=== TEXT PASSAGE ===

Tuesday 30 April 2024

IMPACT OF FINANCIAL CHANGES EFFECTIVE APRIL 1, 2024

 

IMPACT OF FINANCIAL CHANGES

EFFECTIVE APRIL 1, 2024


Choose life policy carefully, early surrender can cause major losses

Switch credit card if changes in reward structure do not align with your needs with the new financial year commencing on April 1, several changes will come into effect that may impact your financial life. Below, we outline some of the significant ones and offer guidance on how to navigate them effectively.


New regulations on surrender value

The Insurance Regulatory and Development Authority’s (IRDAI) final regulations on the surrender value of insurance policies will come into force from April 1. Surrender values are expected to maintain their current levels or decrease if policies are surrendered within three years. If they are surrendered between the fourth and the seventh year, surrender values may increase slightly.

Surrender value is the amount insurers pay when a policyholder surrenders his or her policy prematurely.

A policy’s surrender value will depend on its tenure: policies surrendered within the first three years will yield lower surrender values while longer tenures will result in higher values.

Surrendering a policy, particularly in the initial years, should be avoided as it entails a loss for the policyholder. He adds that life insurance policies yield higher returns when kept for longer tenures. Policyholders who need money should consider taking a loan against their policy rather than surrendering it.

 

Changes in credit card rewards

Several credit card issuers have announced changes in their reward terms and conditions. For instance, that to qualify for complimentary lounge access during the April-June 2024 quarter, customers must spend a minimum of Rs 35,000 in the January-March 2024 quarter. Similar requirements will apply to subsequent quarters. 

Banks periodically tweak their reward programmes to make them more relevant to users. Banks like the State Bank of India (SBI), Yes Bank, and Axis Bank have changed their reward structures. Some credit cards have discontinued reward points  on rent payments, and on insurance, gold and fuel spends. Some have limited reward points on utility bills while others have abolished the exemption in annual fees.

Learn about the updated reward structure to maximise its benefits. But do not alter your spending patterns or overspend to earn rewards. Evaluate your card’s features periodically. Choose cards that match your spending patterns. Check minimum spend thresholds for rewards. Finally, if the changes in a card’s reward terms no longer meet your needs, switch to a new one.

===

WORK TO BE COMPLETED: Using the article on financial changes effective April 1, 2024, explain why surrendering a life insurance policy in its early years should be avoided. Keep it to one to three sentences.

=== MATERIAL SHOWN ===

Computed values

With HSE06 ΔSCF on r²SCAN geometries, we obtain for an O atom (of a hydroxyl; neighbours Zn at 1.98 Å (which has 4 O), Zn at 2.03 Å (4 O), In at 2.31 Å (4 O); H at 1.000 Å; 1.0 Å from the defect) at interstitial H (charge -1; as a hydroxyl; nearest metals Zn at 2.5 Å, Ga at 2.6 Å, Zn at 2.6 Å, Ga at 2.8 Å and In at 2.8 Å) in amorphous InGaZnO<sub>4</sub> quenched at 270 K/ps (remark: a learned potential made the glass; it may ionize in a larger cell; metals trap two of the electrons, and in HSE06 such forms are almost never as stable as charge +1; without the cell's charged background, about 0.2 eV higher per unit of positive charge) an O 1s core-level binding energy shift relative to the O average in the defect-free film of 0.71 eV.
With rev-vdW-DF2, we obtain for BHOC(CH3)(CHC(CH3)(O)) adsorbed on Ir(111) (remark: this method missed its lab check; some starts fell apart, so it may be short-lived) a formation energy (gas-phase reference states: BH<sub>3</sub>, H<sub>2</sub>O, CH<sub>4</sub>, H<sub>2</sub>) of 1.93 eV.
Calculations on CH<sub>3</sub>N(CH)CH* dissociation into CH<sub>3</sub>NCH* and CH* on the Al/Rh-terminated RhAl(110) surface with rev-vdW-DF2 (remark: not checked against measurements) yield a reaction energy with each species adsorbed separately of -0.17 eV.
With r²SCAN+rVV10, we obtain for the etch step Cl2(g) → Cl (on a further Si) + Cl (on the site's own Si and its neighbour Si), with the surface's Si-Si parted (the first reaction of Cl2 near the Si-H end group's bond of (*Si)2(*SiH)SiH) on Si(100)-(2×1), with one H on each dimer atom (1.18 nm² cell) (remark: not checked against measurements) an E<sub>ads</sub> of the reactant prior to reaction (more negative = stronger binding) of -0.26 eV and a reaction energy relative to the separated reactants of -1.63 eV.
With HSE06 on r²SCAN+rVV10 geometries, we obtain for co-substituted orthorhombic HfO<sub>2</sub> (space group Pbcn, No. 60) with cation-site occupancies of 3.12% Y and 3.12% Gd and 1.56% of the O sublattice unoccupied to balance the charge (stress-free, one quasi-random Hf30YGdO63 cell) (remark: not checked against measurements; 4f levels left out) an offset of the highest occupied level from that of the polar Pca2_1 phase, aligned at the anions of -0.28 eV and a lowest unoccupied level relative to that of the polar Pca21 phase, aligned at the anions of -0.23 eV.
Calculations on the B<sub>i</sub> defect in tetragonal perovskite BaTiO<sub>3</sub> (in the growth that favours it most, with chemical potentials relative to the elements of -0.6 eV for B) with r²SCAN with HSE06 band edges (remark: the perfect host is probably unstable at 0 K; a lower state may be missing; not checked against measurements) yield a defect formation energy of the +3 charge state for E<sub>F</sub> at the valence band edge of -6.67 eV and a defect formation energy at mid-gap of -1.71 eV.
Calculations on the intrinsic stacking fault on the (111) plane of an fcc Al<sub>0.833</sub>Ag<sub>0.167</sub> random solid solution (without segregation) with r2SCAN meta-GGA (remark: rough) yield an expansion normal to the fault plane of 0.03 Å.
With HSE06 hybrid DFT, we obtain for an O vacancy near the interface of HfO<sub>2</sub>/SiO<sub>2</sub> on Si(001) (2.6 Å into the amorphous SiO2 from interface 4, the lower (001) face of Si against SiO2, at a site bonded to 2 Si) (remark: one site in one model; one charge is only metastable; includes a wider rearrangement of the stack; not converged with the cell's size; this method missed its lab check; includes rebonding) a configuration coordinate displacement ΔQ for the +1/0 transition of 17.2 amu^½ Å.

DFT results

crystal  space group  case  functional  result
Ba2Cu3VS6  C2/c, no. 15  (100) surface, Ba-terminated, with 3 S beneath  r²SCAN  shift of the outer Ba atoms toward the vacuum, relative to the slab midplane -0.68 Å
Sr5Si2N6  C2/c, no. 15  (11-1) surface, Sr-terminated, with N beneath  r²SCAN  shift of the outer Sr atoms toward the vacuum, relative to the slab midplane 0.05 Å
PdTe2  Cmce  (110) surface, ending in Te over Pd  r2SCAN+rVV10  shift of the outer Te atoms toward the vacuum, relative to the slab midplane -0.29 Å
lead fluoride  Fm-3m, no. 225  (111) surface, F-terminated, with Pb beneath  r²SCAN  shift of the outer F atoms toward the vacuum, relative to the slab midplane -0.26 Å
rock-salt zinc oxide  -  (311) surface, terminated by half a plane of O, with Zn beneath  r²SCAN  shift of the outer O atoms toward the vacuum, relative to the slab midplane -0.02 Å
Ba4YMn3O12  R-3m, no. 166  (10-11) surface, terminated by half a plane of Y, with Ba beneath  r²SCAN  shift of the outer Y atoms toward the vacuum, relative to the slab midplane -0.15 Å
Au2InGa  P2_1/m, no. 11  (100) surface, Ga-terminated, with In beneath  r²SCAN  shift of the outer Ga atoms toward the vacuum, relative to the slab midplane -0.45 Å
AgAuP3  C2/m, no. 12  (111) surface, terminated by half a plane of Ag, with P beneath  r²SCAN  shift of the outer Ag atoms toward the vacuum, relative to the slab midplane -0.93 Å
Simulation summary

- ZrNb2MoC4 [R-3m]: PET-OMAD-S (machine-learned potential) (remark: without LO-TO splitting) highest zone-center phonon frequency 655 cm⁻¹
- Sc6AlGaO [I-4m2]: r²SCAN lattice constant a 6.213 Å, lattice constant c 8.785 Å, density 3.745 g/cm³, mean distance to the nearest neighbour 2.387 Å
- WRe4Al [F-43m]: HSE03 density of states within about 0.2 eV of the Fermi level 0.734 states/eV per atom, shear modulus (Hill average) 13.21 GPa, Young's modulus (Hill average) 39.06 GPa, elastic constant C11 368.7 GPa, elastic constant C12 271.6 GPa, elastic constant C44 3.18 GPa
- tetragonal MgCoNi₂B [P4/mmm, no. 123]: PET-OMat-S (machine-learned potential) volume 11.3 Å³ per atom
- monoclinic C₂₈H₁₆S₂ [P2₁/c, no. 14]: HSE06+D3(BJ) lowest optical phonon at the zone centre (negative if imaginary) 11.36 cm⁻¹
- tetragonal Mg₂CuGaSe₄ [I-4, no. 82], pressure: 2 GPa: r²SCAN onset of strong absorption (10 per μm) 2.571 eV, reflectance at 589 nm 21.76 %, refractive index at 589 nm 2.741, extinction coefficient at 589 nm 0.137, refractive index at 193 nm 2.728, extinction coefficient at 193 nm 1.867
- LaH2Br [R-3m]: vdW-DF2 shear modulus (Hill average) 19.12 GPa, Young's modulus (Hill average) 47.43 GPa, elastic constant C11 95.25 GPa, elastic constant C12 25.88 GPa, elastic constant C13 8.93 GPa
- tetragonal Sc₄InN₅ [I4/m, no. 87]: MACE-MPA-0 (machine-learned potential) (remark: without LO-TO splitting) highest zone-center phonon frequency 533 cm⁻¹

===

RESULT OF THE EXERCISE: Surrendering a policy, particularly in the initial years, means a loss for the policyholder. Policies surrendered within the first three years yield lower surrender values, while life insurance policies give higher returns when kept for longer tenures.